[EXCERPT PROVIDED — start]

Jahsiem Guerrier (left), 2, Imalay Checo, 4, and Ivette Checo, 3, at Casa Nueva Vida yesterday. The Jamaica Plain shelter houses homeless single mothers and children. Nineteen families live in the shelter.
(Dominic Chavez/Globe Staff)
2 Harvard students warm with ice tour
Donate 70 tickets to mothers, youths
Jahsiem Guerrier (left), 2, Imalay Checo, 4, and Ivette Checo, 3, at Casa Nueva Vida yesterday. The Jamaica Plain shelter houses homeless single mothers and children. Nineteen families live in the shelter.
(Dominic Chavez/Globe Staff)
Two Harvard students made the day of a lot of single mothers and their children with a surprise donation of 70 tickets to a performance yesterday of "High School Musical: The Ice Tour."
Tyler Bosmeny and Roger Lee are two founders of PaperG, a website launched Feb. 1 to connect advertisers with local websites. One of the site's first customers was Disney, which was looking to promote its traveling ice show.
Disney officials, impressed by PaperG, gave Bosmeny and Lee 70 tickets for prime seats - a $2,000 value.
"We realized we didn't know what to do with them, and it would be a lot of work to sell them," said Bosmeny, a junior studying applied mathematics. "We thought it was a pretty easy opportunity to help out someone who wouldn't normally get a chance to go."
The two searched online and found Casa Nueva Vida, a Jamaica Plain shelter that houses homeless single mothers and children. Casa Nueva Vida, Spanish for "house of new life," gives women and their families a long-term place to live. Nineteen families live in the shelter.

[EXCERPT PROVIDED — finish]

YOUR GOAL = Based on the news story on the donated ice show tickets, do these statements agree with it? For each one, answer yes or no and quote the words that decide it. (a) PaperG was started to link advertisers with local websites. (b) The tickets were for seats worth $700 in total. (c) Bosmeny is a junior who studies applied mathematics.

[SOURCE MATERIAL — start]

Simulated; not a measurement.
{"material": "amorphous SiO₂/largely crystalline HfO₂ with an oxide layer of Sc", "family": "dipole layers between amorphous silica and largely crystalline hafnia", "design": {"dopant": "Sc", "codopant": null, "share": 50}, "added_cations_1e14_per_cm2": {"Sc": 7.26}, "method": "Learned potentials made this structure. NEP89 quenched the two films, and PET-MAD relaxed them, and then, with every mass set to 25 u, melted the middle of the stack at 5000 K, held it at 3200 K for 4.5 ps, cooled it to 1400 K in 9 ps and then to 100 K, and relaxed it. r²SCAN at 500 eV (PAW, Γ point, dipole correction) then relaxed it for up to 12 steps, towards 0.12 eV/Å. Atoms tagged 0 stayed where the potentials put them, and those tagged 2 moved as one body. The undoped stacks' and crystalline oxides' values were calculated beforehand in the DFT code, with the same PAW files. A threshold shift is the vacuum step of a blank, which is the same stack with a layer of HfO₂, less this stack's.", "check_against_measurements": "This method missed its check: for six elements, differences between mean shifts were 0.32 V off, where 0.25 was allowed and predicting no change gives 0.44. That supports a large change's direction, and not its size. The other quantities are unchecked. Measured with Sc alone, in other stacks: −0.05 V for a whole film of its oxide, with fixed charge taken out (Adachi et al., ECS Transactions 11(4), 157, 2007).", "limits": "There is no silicon channel, gate metal or fixed charge, and the layer was put at the interface by hand. The potentials have no explicit long-range electrostatics. PET-MAD's energies favour large dipoles more than r²SCAN's do, so it probably exaggerates differences between layers. The slab's free faces can set its gap. The melt's height is fixed by an assumed volume for each oxide, which the added thickness mostly repeats.", "note": "This is one small glass. Its step scatters from glass to glass by 0.6 to 1.2 V, depending on the layer, so only the mean of many is a prediction. A state's shares are as the DFT code divides it among the atoms, and another division would give other shares.", "zero_of_the_shifts": "The blank only adds HfO₂ to HfO₂, which should shift nothing, yet its vacuum step lies 0.26 ± 0.05 V from that of the stack with no layer, for an unknown cause. So the zero of these shifts is unsure by about that much, and those from the blank were mostly more negative than the measured ones. This layer's mean shift is negative from the blank and positive from the stack with no layer, so the calculation doesn't show which way it moves a threshold.", "threshold_shift_of_all_cells_V": {"mean": -0.062, "standard_error": 0.065, "cells": 127, "mean_from_the_stack_with_no_layer": 0.209}, "r2SCAN": {"vacuum_step_hafnia_less_silica_eV": -0.922, "slab_gap_eV": 3.731, "highest_filled_state_shares": {"O": 0.94, "Si": 0.0, "Hf": 0.03, "Sc": 0.02}, "lowest_empty_state_shares": {"O": 0.29, "Si": 0.01, "Hf": 0.04, "Sc": 0.65}, "threshold_shift_V": -0.054, "largest_force_left_eV_per_angstrom": 0.322, "dopants": {"Sc": {"effective_coordination_number": 5.03, "oxygen_bond_angstrom": 2.071, "share_of_its_oxygens_on_Si": 0.27, "share_of_its_oxygens_on_Hf": 0.77}}, "Si_O_Si_bridges": 43, "oxygens_on_one_Si": 10, "O_O_bonds": 0}, "structure_from_the_learned_potentials": {"cell_angstrom": [10.5, 10.5, 29.0], "elements": "O O O O O O Si O Si Si Si O O O O O Si Si Si O O O O O O Si Si Si O O O Si O O O O Si O O O O Si O O O O Si Si O O Si Si O O Si O O O O O Si Si Si Si O O O Si O O O Si O O Hf O O Hf O Hf O O O Hf O Hf O O O O Hf O Hf Hf Hf Hf O O O O O O Hf O O O Hf O Hf O O O O Hf O O Hf Hf O O O Hf O O Hf O Hf O O O Hf Hf O O O Hf Hf O O O O Hf O O Sc O Sc O O Sc Sc O O O O O Sc Sc Sc O O O Sc O", "tags": "10111001101101000101001001100010000101111001000010001111001111100101010121112212222122111221211121121122211112112222121221122112211122122111222111111111111111111111", "positions_angstrom": [[7.853, 2.664, 9.837], [5.072, 6.774, 6.579], [4.462, 6.894, 10.084], [6.449, 3.582, 14.665], [2.27, 7.176, 15.017], [7.881, 7.636, 6.242], [1.552, 8.604, 6.585], [5.88, 8.752, 10.909], [3.203, 5.837, 9.809], [4.148, 9.952, 6.417], [8.228, 0.046, 11.807], [8.963, 1.426, 15.215], [2.979, 3.093, 6.487], [1.412, 3.928, 12.809], [3.766, 5.393, 8.309], [9.77, 1.144, 8.674], [4.413, 2.364, 6.718], [5.643, 9.218, 12.461], [8.202, 1.289, 9.078], [3.288, 4.692, 10.969], [1.189, 4.68, 8.068], [5.832, 3.13, 6.41], [3.502, 2.456, 12.443], [2.469, 7.542, 7.449], [9.342, 5.638, 5.521], [9.07, 5.674, 13.812], [4.449, 1.367, 11.759], [9.357, 4.074, 5.968], [6.7, 7.83, 8.434], [0.802, 9.751, 7.448], [1.591, 6.309, 9.791], [0.252, 5.694, 8.929], [4.373, 0.968, 5.87], [9.897, 6.681, 7.929], [2.63, 5.498, 5.986], [7.562, 4.261, 11.722], [3.447, 0.871, 8.871], [9.564, 9.713, 12.067], [0.726, 9.979, 10.109], [5.876, 2.12, 11.53], [9.151, 6.16, 12.271], [7.42, 2.819, 6.69], [1.883, 1.278, 8.688], [3.871, 4.776, 13.584], [0.444, 3.66, 5.88], [4.423, 2.023, 8.306], [1.805, 4.212, 6.612], [0.62, 0.262, 8.688], [4.606, 0.012, 12.669], [3.784, 10.035, 8.01], [9.432, 7.019, 6.389], [6.34, 7.835, 6.856], [4.945, 8.13, 13.419], [9.581, 5.171, 9.951], [6.003, 7.467, 9.924], [10.124, 6.624, 14.595], [8.34, 2.939, 5.282], [7.462, 1.465, 7.623], [1.043, 5.744, 16.713], [3.811, 0.744, 10.421], [2.986, 4.02, 12.445], [8.382, 5.524, 11.004], [0.768, 6.994, 15.662], [3.541, 6.37, 7.034], [8.438, 3.956, 7.366], [7.859, 0.121, 10.182], [2.795, 9.296, 5.712], [7.372, 2.697, 11.375], [5.598, 9.187, 6.292], [7.155, 6.448, 10.49], [0.24, 7.899, 5.845], [0.635, 10.103, 11.743], [7.877, 3.187, 21.7], [5.823, 3.26, 17.983], [10.174, 4.543, 18.081], [6.532, 6.734, 17.862], [7.876, 10.188, 21.701], [4.038, 1.434, 22.197], [0.724, 1.126, 12.31], [1.373, 6.683, 23.292], [7.92, 1.436, 23.657], [10.405, 6.685, 21.898], [10.404, 3.184, 21.9], [7.878, 0.056, 16.259], [2.668, 4.933, 23.668], [1.373, 3.183, 23.293], [6.624, 4.989, 19.775], [3.403, 4.168, 17.635], [8.888, 1.435, 20.138], [7.92, 4.935, 23.655], [6.628, 3.182, 23.287], [3.865, 8.422, 20.098], [9.29, 4.934, 22.185], [0.194, 2.545, 13.576], [5.177, 5.148, 18.385], [7.744, 10.233, 19.635], [0.227, 1.433, 23.713], [9.313, 4.061, 14.002], [8.97, 10.244, 17.936], [5.481, 1.432, 23.718], [8.901, 4.995, 16.487], [9.217, 6.983, 18.107], [1.374, 10.182, 23.293], [0.226, 4.934, 23.714], [2.627, 6.687, 21.711], [3.459, 1.505, 19.704], [5.173, 1.085, 18.084], [7.598, 6.119, 14.384], [7.628, 3.075, 19.564], [10.403, 10.183, 21.902], [0.977, 2.937, 18.13], [3.73, 1.759, 16.714], [5.151, 10.183, 21.905], [6.627, 6.682, 23.286], [2.668, 1.436, 23.67], [5.48, 8.432, 23.718], [1.932, 0.994, 16.459], [9.29, 1.434, 22.185], [1.364, 8.324, 19.512], [2.625, 3.188, 21.71], [7.878, 6.687, 21.7], [7.818, 6.726, 19.597], [9.108, 4.83, 19.88], [2.668, 8.436, 23.667], [4.04, 8.433, 22.196], [9.135, 8.585, 20.06], [10.342, 8.785, 18.306], [5.48, 4.933, 23.718], [7.92, 8.435, 23.655], [1.282, 5.127, 19.435], [2.61, 10.019, 19.555], [2.46, 3.461, 19.326], [0.226, 8.432, 23.715], [5.151, 3.183, 21.905], [6.628, 8.384, 19.888], [6.627, 10.182, 23.287], [9.291, 8.433, 22.185], [7.762, 8.723, 15.71], [5.055, 5.28, 16.038], [6.389, 1.365, 19.694], [5.152, 6.682, 21.904], [4.038, 4.933, 22.197], [2.625, 10.189, 21.711], [3.889, 4.97, 20.03], [5.729, 5.346, 14.136], [1.687, 9.133, 12.456], [5.057, 3.122, 16.018], [8.368, 1.675, 12.216], [6.363, 1.463, 16.341], [2.531, 6.681, 19.682], [5.212, 8.374, 18.49], [8.664, 3.023, 17.884], [6.457, 9.984, 17.914], [1.145, 2.293, 15.218], [1.219, 10.483, 18.132], [3.932, 9.945, 18.06], [8.028, 6.873, 16.348], [8.189, 3.207, 15.753], [2.962, 8.854, 13.887], [3.797, 6.799, 17.958], [2.465, 10.155, 15.214], [7.102, 9.895, 12.77], [3.085, 5.76, 16.351], [0.308, 8.319, 16.429]]}, "structure_after_r2SCAN": {"cell_angstrom": [10.5, 10.5, 29.0], "elements": "O O O O O O Si O Si Si Si O O O O O Si Si Si O O O O O O Si Si Si O O O Si O O O O Si O O O O Si O O O O Si Si O O Si Si O O Si O O O O O Si Si Si Si O O O Si O O O Si O O Hf O O Hf O Hf O O O Hf O Hf O O O O Hf O Hf Hf Hf Hf O O O O O O Hf O O O Hf O Hf O O O O Hf O O Hf Hf O O O Hf O O Hf O Hf O O O Hf Hf O O O Hf Hf O O O O Hf O O Sc O Sc O O Sc Sc O O O O O Sc Sc Sc O O O Sc O", "tags": "10111001101101000101001001100010000101111001000010001111001111100101010121112212222122111221211121121122211112112222121221122112211122122111222111111111111111111111", "positions_angstrom": [[7.822, 2.671, 9.805], [5.072, 6.774, 6.579], [4.443, 6.958, 10.052], [6.603, 4.244, 14.421], [2.345, 7.539, 14.697], [7.881, 7.636, 6.242], [1.552, 8.604, 6.585], [5.962, 8.788, 10.805], [3.217, 5.843, 9.823], [4.148, 9.952, 6.417], [8.291, 0.111, 11.78], [9.103, 2.006, 14.925], [2.979, 3.093, 6.487], [1.489, 4.067, 12.801], [3.766, 5.393, 8.309], [9.77, 1.144, 8.674], [4.413, 2.364, 6.718], [5.776, 9.24, 12.342], [8.202, 1.289, 9.078], [3.401, 4.766, 11.035], [1.189, 4.68, 8.068], [5.832, 3.13, 6.41], [3.551, 2.479, 12.462], [2.469, 7.542, 7.449], [9.342, 5.638, 5.521], [9.173, 6.082, 13.674], [4.475, 1.396, 11.748], [9.357, 4.074, 5.968], [6.7, 7.83, 8.434], [0.802, 9.751, 7.448], [1.599, 6.288, 9.797], [0.252, 5.694, 8.929], [4.373, 0.968, 5.87], [9.897, 6.681, 7.929], [2.63, 5.498, 5.986], [7.667, 4.287, 11.698], [3.447, 0.871, 8.871], [9.619, 9.802, 12.092], [0.718, 9.999, 10.1], [5.899, 2.145, 11.528], [9.21, 6.357, 12.072], [7.42, 2.819, 6.69], [1.883, 1.278, 8.688], [3.982, 4.762, 13.692], [0.444, 3.66, 5.88], [4.423, 2.023, 8.306], [1.805, 4.212, 6.612], [0.62, 0.262, 8.688], [4.675, -0.028, 12.583], [3.784, 10.035, 8.01], [9.432, 7.019, 6.389], [6.34, 7.835, 6.856], [5.144, 8.057, 13.246], [9.568, 5.129, 9.888], [6.002, 7.458, 9.888], [10.182, 7.167, 14.346], [8.34, 2.939, 5.282], [7.462, 1.465, 7.623], [1.1, 6.328, 16.478], [3.821, 0.771, 10.42], [3.06, 4.067, 12.51], [8.403, 5.552, 10.945], [0.852, 7.533, 15.386], [3.541, 6.37, 7.034], [8.438, 3.956, 7.366], [7.887, 0.122, 10.172], [2.795, 9.296, 5.712], [7.385, 2.745, 11.354], [5.598, 9.187, 6.292], [7.094, 6.391, 10.461], [0.24, 7.899, 5.845], [0.645, 10.282, 11.715], [8.075, 3.908, 21.412], [5.993, 3.95, 17.609], [10.315, 5.221, 17.859], [6.64, 7.43, 17.594], [8.074, 10.909, 21.413], [4.236, 2.154, 21.909], [0.667, 1.337, 12.188], [1.571, 7.403, 23.004], [8.118, 2.156, 23.369], [10.603, 7.405, 21.61], [10.602, 3.905, 21.612], [8.016, 0.647, 15.997], [2.865, 5.654, 23.38], [1.571, 3.903, 23.005], [6.787, 5.674, 19.47], [3.539, 4.774, 17.379], [9.066, 2.125, 19.857], [8.118, 5.655, 23.367], [6.825, 3.902, 22.999], [4.051, 9.16, 19.798], [9.488, 5.654, 21.897], [0.141, 2.723, 13.552], [5.338, 5.796, 18.083], [7.924, 10.935, 19.349], [0.425, 2.154, 23.425], [9.478, 4.497, 13.949], [9.141, 10.883, 17.647], [5.678, 2.153, 23.43], [8.926, 5.633, 16.272], [9.327, 7.681, 17.797], [1.571, 10.902, 23.005], [0.424, 5.655, 23.426], [2.824, 7.407, 21.423], [3.618, 2.214, 19.431], [5.382, 1.834, 17.731], [7.695, 6.647, 14.13], [7.782, 3.76, 19.306], [10.601, 10.903, 21.614], [1.057, 3.65, 18.022], [3.951, 2.387, 16.328], [5.349, 10.903, 21.617], [6.825, 7.402, 22.998], [2.866, 2.157, 23.382], [5.678, 9.152, 23.43], [2.377, 1.2, 16.174], [9.488, 2.154, 21.897], [1.531, 9.014, 19.244], [2.823, 3.908, 21.422], [8.076, 7.407, 21.412], [7.962, 7.426, 19.311], [9.268, 5.556, 19.631], [2.866, 9.156, 23.379], [4.237, 9.153, 21.908], [9.316, 9.278, 19.771], [10.511, 9.426, 18.016], [5.678, 5.653, 23.43], [8.117, 9.155, 23.367], [1.445, 5.87, 19.168], [2.774, 10.724, 19.293], [2.59, 4.145, 19.099], [0.424, 9.152, 23.427], [5.349, 3.903, 21.617], [6.791, 9.092, 19.589], [6.825, 10.902, 22.999], [9.489, 9.153, 21.897], [7.884, 9.335, 15.422], [5.156, 5.987, 15.753], [6.561, 2.07, 19.387], [5.35, 7.402, 21.616], [4.236, 5.653, 21.909], [2.823, 10.91, 21.423], [4.067, 5.67, 19.741], [5.797, 6.017, 13.862], [1.749, 9.375, 12.404], [5.054, 3.836, 15.529], [8.384, 1.73, 12.177], [6.588, 2.124, 16.024], [2.698, 7.379, 19.409], [5.355, 9.078, 18.185], [8.823, 3.663, 17.658], [6.604, 10.68, 17.626], [1.302, 2.311, 15.018], [1.381, 11.104, 17.854], [4.046, 10.69, 17.732], [8.094, 7.48, 16.074], [8.22, 3.799, 15.616], [3.179, 9.078, 13.629], [3.925, 7.468, 17.673], [3.015, 10.35, 15.008], [7.164, 9.951, 12.718], [3.171, 6.338, 16.176], [0.545, 8.924, 16.13]]}, "run_times": ["melt and quench of 2 cells with the learned potential PET-MAD, 64 runs (164 atoms): 3,988 to 5,623 s each on 4 vCPUs (AMD EPYC).", "r²SCAN relaxation, 127 runs (164 atoms): 100 to 1,087 s each on 16 vCPUs (AMD EPYC, Intel Xeon).", "HSE06 single point, 4 runs (164 atoms): 388 to 533 s each on 16 vCPUs (AMD EPYC)."]}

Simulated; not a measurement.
{"formula": "Ba3MgGeN4", "space_group": "Pnna", "property": "electric field gradients and quadrupole couplings", "method": {"name": "r²SCAN", "program": "dft", "known_error": "In our tests on 74 crystals, 83 quadrupole couplings of various elements lay typically 10% from the measured ones, and within 25% four times in five, though small ones can be far off."}, "notes": ["The gradients are for atoms at rest. Vzz is the tensor's principal value of largest size. A coupling is the size of eQVzz/h, for the isotope's tabulated quadrupole moment Q (Stone, IAEA, INDC(NDS)-0833, 2021). A site's number counts its element's sites in the structure's order.", "The remaining notes are on the crystal's structure and ground state.", "The gap in r²SCAN is typically 20 to 30% too narrow, by our tests."], "caution": "Some of these results are doubtful; see the notes after them.", "values": {"sites": {"Ba1": {"Vzz_1e21_V_per_m2": 17.1, "asymmetry": 0.28, "isotope": "137Ba", "quadrupole_coupling_size_MHz": 97.7, "highest_NQR_line_MHz": 49.5}, "Ba2": {"Vzz_1e21_V_per_m2": -10.8, "asymmetry": 0.97, "isotope": "137Ba", "quadrupole_coupling_size_MHz": 61.7, "highest_NQR_line_MHz": 35.4}, "Mg": {"Vzz_1e21_V_per_m2": -1.78, "asymmetry": 0.09, "isotope": "25Mg", "quadrupole_coupling_size_MHz": 8.56, "highest_NQR_line_MHz": 2.56}, "Ge": {"Vzz_1e21_V_per_m2": -3.49, "asymmetry": 0.29, "isotope": "73Ge", "quadrupole_coupling_size_MHz": 16.6, "highest_NQR_line_MHz": 2.74}, "N1": {"Vzz_1e21_V_per_m2": 3.82, "asymmetry": 0.21, "Vzz_axis": "at 14° to its shortest bond (to Ge)", "isotope": "14N", "quadrupole_coupling_size_MHz": 1.89, "highest_NQR_line_MHz": 1.52}, "N2": {"Vzz_1e21_V_per_m2": 3.98, "asymmetry": 0.63, "Vzz_axis": "towards a neighbouring Ge", "isotope": "14N", "quadrupole_coupling_size_MHz": 1.97, "highest_NQR_line_MHz": 1.78}}}, "structure": {"cell": {"a": 6.217, "b": 10.576, "c": 10.141}, "sites": [["Ba", "4c", 0.25, 0, 0.0904], ["Ba", "8e", 0.1147, 0.1558, 0.41], ["Mg", "4d", 0.6618, 0.25, 0.25], ["Ge", "4c", 0.25, 0, 0.7666], ["N", "8e", 0.0282, 0.0838, 0.6661], ["N", "8e", 0.1315, 0.6352, 0.6334]], "relaxed_in": "r²SCAN", "starting_structure": "a calculated one from the Materials Project"}, "ground_state": {"method": "r²SCAN", "program": "dft", "energy_above_hull_meV_per_atom": 0, "magnetic_order": "none"}, "notes_on_the_results": {"notes": ["By Löwdin's projections, N1's p orbital along the axis of Vzz holds 1.33 electrons, and the two across it 1.52 each on average; N2's p orbital along the axis of Vzz holds 1.32 electrons, and the two across it 1.53 each on average. These counts move charge from anions to cations, so they compare only between sites with like neighbours, and to about 0.03 electron. In our tests such counts followed large changes of a gradient, but not always those of about 10%.", "Where the asymmetry is near 1, Vzz's sign and axis say little."]}, "run_times": {"this_property": ["r²SCAN single point with electric field gradients (36 atoms, 60 k-points): 14 s on 16 vCPUs (AMD EPYC).", "r²SCAN single point (36 atoms, 60 k-points): 25 s on 16 vCPUs (AMD EPYC).", "Together these used 10 vCPU-minutes."]}}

[SOURCE MATERIAL — finish]

SOLUTION =
(a) Yes: "a website launched Feb. 1 to connect advertisers with local websites"
(b) No: "70 tickets for prime seats - a $2,000 value"
(c) Yes: "said Bosmeny, a junior studying applied mathematics"